The first photo shows the quite substantial remains of the inside of the great west front. The main door would have been in the centre and leading down from this entrance towards the nave was once a large arc of stairs reaching across from the north to the south arcade of pillars, the first pair of bases of which can be seen in the photo. Evidence for the semicircular steps was excavated during the Phoenix Initiative and a pattern of floor tiles that once surrounded them was also revealed.
The far left corner is occupied by the south west tower which can be seen in more detail here on the left. The bottom of a spiral staircase in the tower is still evident, now aimlessly climbing towards Lychgate Cottages behind. In the background on the right is the former Blue Coat School.

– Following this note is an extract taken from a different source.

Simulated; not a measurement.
{"formula": "C20H31N8O11V3Zn2", "space_group": "P1", "property": "surface energy and band edges", "of": {"face": "(1 0 0)", "terminations": ["HN, with C at 0.31 Å, CH (out of ZnCH2) at 0.55 Å, C at 1.03 Å, N at 1.18 Å, 2 H at 1.38 Å, H (out of OH) at 1.63 Å, CH (out of OCH) at 1.87 Å, H at 2.07 Å, N (out of VN) at 2.24 Å and CH2 at 2.45 Å beneath it as cut", "V (out of VN), with O (out of OCH) at 0.30 Å, O (out of OH) at 0.59 Å, O at 0.90 Å, ZnH (out of ZnCH2) at 1.70 Å, O at 2.06 Å and VO at 2.36 Å beneath it as cut"]}, "method": {"name": "r²SCAN+rVV10 on a slab", "program": "dft"}, "notes": ["The cut isn't flat, but goes round some atoms.", "The cut breaks 2.3 Zn–N (1.99 Å) and 1.2 V–O (1.80 Å) bonds per nm², for the two new faces together.", "The slab's two sides differ, so its energy and stress are their means, and any pair of numbers is in the order of the terminations.", "The slab is bare and stoichiometric. A learned potential (PET-OMat) chose its cut.", "The remaining notes are on the crystal's structure and ground state.", "The gap in r²SCAN+rVV10 is typically 20 to 30% too narrow, by our tests."], "caution": "Some of these results are doubtful; see the notes after them.", "values": {"mean_surface_energy_J_per_m2": null, "ionisation_energy_eV": null, "electron_affinity_eV": null}, "structure": {"cell": {"a": 8.271, "b": 9.644, "c": 9.69, "alpha": 67.17, "beta": 83.82, "gamma": 83.66}, "sites": [["Zn", "1a", 0.0072, 0.0034, -0.0042], ["Zn", "1a", 0.2169, 0.2084, 0.6722], ["V", "1a", 0.1379, 0.9358, 0.5697], ["V", "1a", 0.4255, 0.1043, 0.3488], ["V", "1a", 0.847, 0.1006, 0.3066], ["C", "1a", 0.0145, 0.4091, 0.4161], ["C", "1a", 0.0389, 0.5091, 0.5777], ["C", "1a", 0.1986, 0.6959, 0.0519], ["C", "1a", 0.2305, 0.8005, 0.2083], ["C", "1a", 0.2863, 0.5927, 0.1642], ["C", "1a", 0.3928, 0.5967, 0.3985], ["C", "1a", 0.455, 0.3088, 0.8088], ["C", "1a", 0.5444, 0.9228, 0.9279], ["C", "1a", 0.5514, 0.6402, 0.8043], ["C", "1a", 0.5871, 0.2397, 0.6374], ["C", "1a", 0.5693, 0.636, 0.3711], ["C", "1a", 0.5773, 0.8078, 0.7316], ["C", "1a", 0.6507, 0.9695, 0.9965], ["C", "1a", 0.6824, 0.373, 0.9178], ["C", "1a", 0.6656, 0.5755, 0.261], ["C", "1a", 0.6996, 0.2797, 0.7058], ["C", "1a", 0.7081, 0.5409, 0.8509], ["C", "1a", 0.7952, 0.8794, 0.8455], ["C", "1a", 0.8428, 0.6124, 0.2327], ["C", "1a", 0.9482, 0.6116, 0.4681], ["O", "1a", 0.0874, 0.1892, 0.8651], ["O", "1a", 0.1372, 0.3624, 0.0274], ["O", "1a", 0.0935, 0.7636, 0.6612], ["O", "1a", 0.1748, 0.0057, 0.6972], ["O", "1a", 0.3159, 0.9366, 0.4468], ["O", "1a", 0.3532, 0.2261, 0.4239], ["O", "1a", 0.3887, 0.1729, 0.1709], ["O", "1a", 0.641, 0.0595, 0.3718], ["O", "1a", 0.8574, 0.2817, 0.2157], ["O", "1a", 0.9173, 0.0127, 0.1919], ["O", "1a", 0.9699, 0.0422, 0.4632], ["N", "1a", 0.0801, 0.3838, 0.5432], ["N", "1a", 0.164, 0.8251, 0.0814], ["N", "1a", 0.3053, 0.6612, 0.2617], ["N", "1a", 0.4342, 0.2584, 0.7029], ["N", "1a", 0.6136, 0.3229, 0.8139], ["N", "1a", 0.638, 0.8665, 0.8327], ["N", "1a", 0.8073, 0.9423, 0.9435], ["N", "1a", 0.9329, 0.5459, 0.3674], ["H", "1a", 0.0229, 0.3334, 0.3576], ["H", "1a", 0.0354, 0.3426, 0.0907], ["H", "1a", 0.0788, 0.5188, 0.6755], ["H", "1a", 0.1066, 0.2533, 0.918], ["H", "1a", 0.1581, 0.6854, 0.9544], ["H", "1a", 0.2207, 0.2938, 0.0907], ["H", "1a", 0.2263, 0.8787, 0.2639], ["H", "1a", 0.3316, 0.4773, 0.1868], ["H", "1a", 0.3272, 0.6389, 0.4799], ["H", "1a", 0.3601, 0.3335, 0.8831], ["H", "1a", 0.3858, 0.4749, 0.4402], ["H", "1a", 0.4131, 0.928, 0.9345], ["H", "1a", 0.4622, 0.6196, 0.9008], ["H", "1a", 0.463, 0.8731, 0.6941], ["H", "1a", 0.4953, 0.6124, 0.7218], ["H", "1a", 0.5746, 0.7586, 0.3317], ["H", "1a", 0.6045, 0.1982, 0.5481], ["H", "1a", 0.599, 0.3442, 0.0185], ["H", "1a", 0.612, 0.6255, 0.1522], ["H", "1a", 0.625, 1.0224, 0.077], ["H", "1a", 0.6227, 0.5863, 0.4801], ["H", "1a", 0.6595, 0.4532, 0.3001], ["H", "1a", 0.6647, 0.8318, 0.6339], ["H", "1a", 0.7623, 0.5655, 0.9363], ["H", "1a", 0.7981, 0.3069, 0.9482], ["H", "1a", 0.7979, 0.5648, 0.7547], ["H", "1a", 0.8308, 0.2771, 0.6922], ["H", "1a", 0.8516, 0.7339, 0.1917], ["H", "1a", 0.8951, 0.8407, 0.7847], ["H", "1a", 0.9054, 0.5712, 0.1497], ["H", "1a", 0.8978, 0.7247, 0.4499]], "relaxed_in": "r²SCAN+rVV10", "starting_structure": "a measured one from the Crystallography Open Database", "slab": {"atoms": 225, "thickness_A": 24.6, "surface_cell": {"a": 9.64, "b": 9.69, "gamma": 67.2}}}, "ground_state": {"method": "r²SCAN+rVV10", "program": "dft", "energy_above_hull_meV_per_atom": 135, "magnetic_order": "none"}, "notes_on_the_results": {"notes": ["As cut, the slab seems to have an electric field inside, from a polar cut or from charge that passes between its sides, and it wasn't relaxed. Another termination of this face needn't have one. Such a field tilts a slab's levels, and makes its energy depend on its thickness. So its figures are unreliable, and none is given as a value.", "The remaining notes are on the crystal's structure and ground state.", "Its volume ends 6% smaller than in the measured structure from which it began."], "on_the_method": {"known_error": "None applies, since it gives no value."}}, "run_times": {"this_property": ["The learned potential PET-OMat, first guess at the structure, which DFT may not use (75 atoms): 74 s on 4 vCPUs (AMD EPYC).", "The learned potential PET-OMat, screening and relaxations of candidate slabs, 10 runs: from 6 s (at most 128 atoms) to 25 min (at most 200 atoms, 11 faces) on 16 vCPUs, summing to 66 min.", "r²SCAN+rVV10 single point, 23 runs: from 15 s (75 atoms, 16 k-points) to 11 min (225 atoms, 42 k-points, cell with vacuum) on 16 vCPUs, summing to 91 min.", "r²SCAN+rVV10 relaxation in a fixed cell, 6 runs (cell with vacuum): from 1.8 min (150 atoms, 4 k-points, 14 steps) to 32 min (225 atoms, 16 k-points, 36 steps) on 16 vCPUs (AMD EPYC), summing to 60 min.", "HSE06 single point with band energies (75 atoms, 12 k-points, bands at 1 k-point): 46 s on 32 vCPUs (AMD EPYC).", "r²SCAN+rVV10 single point with band energies, 3 runs: from 12 s (75 atoms, 12 k-points, bands at 1 k-point) to 7.8 min (225 atoms, 30 k-points, bands at 14 k-points, cell with vacuum) on 16 vCPUs (AMD EPYC), summing to 8.4 min.", "HSE06 single point (150 atoms, 9 k-points, cell with vacuum): 10 min on 16 vCPUs (AMD EPYC).", "Together these used 63 vCPU-hours.", "These runs were for 5 cuts of its faces together."]}}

On the right is a view of the central section of the nave and a substantial length of the south wall of the building. (See the plan view on the previous page.)
This forms the main focus of the site for visitors and is now known as Priory Garden.
Behind the far wall is the Visitor Centre which is pictured on the right below. This houses hundreds of excavated relics found on the site, the true gem of which is a superbly preserved fragment of wall painting from a "blind arcade" showing a scene from the Apocalypse.
The Visitor Centre has been built upon the southern part of what was originally the cloister; a square area between the outer buildings and the church within which the monks could get some peace and tranquility. This place is now a quiet walled off garden for visitors to rest in the same way.
Below can be seen the only currently visible remains of any part of the east end of the cathedral. In the background of this photo can be seen a segment of the "zig-zag" west wall of the New Cathedral.
These next two photographs are of the space below the north west tower.
Like the south west tower, there is also the lower portion of a spiral staircase here and the base of one the giant supporting pillars can also be seen.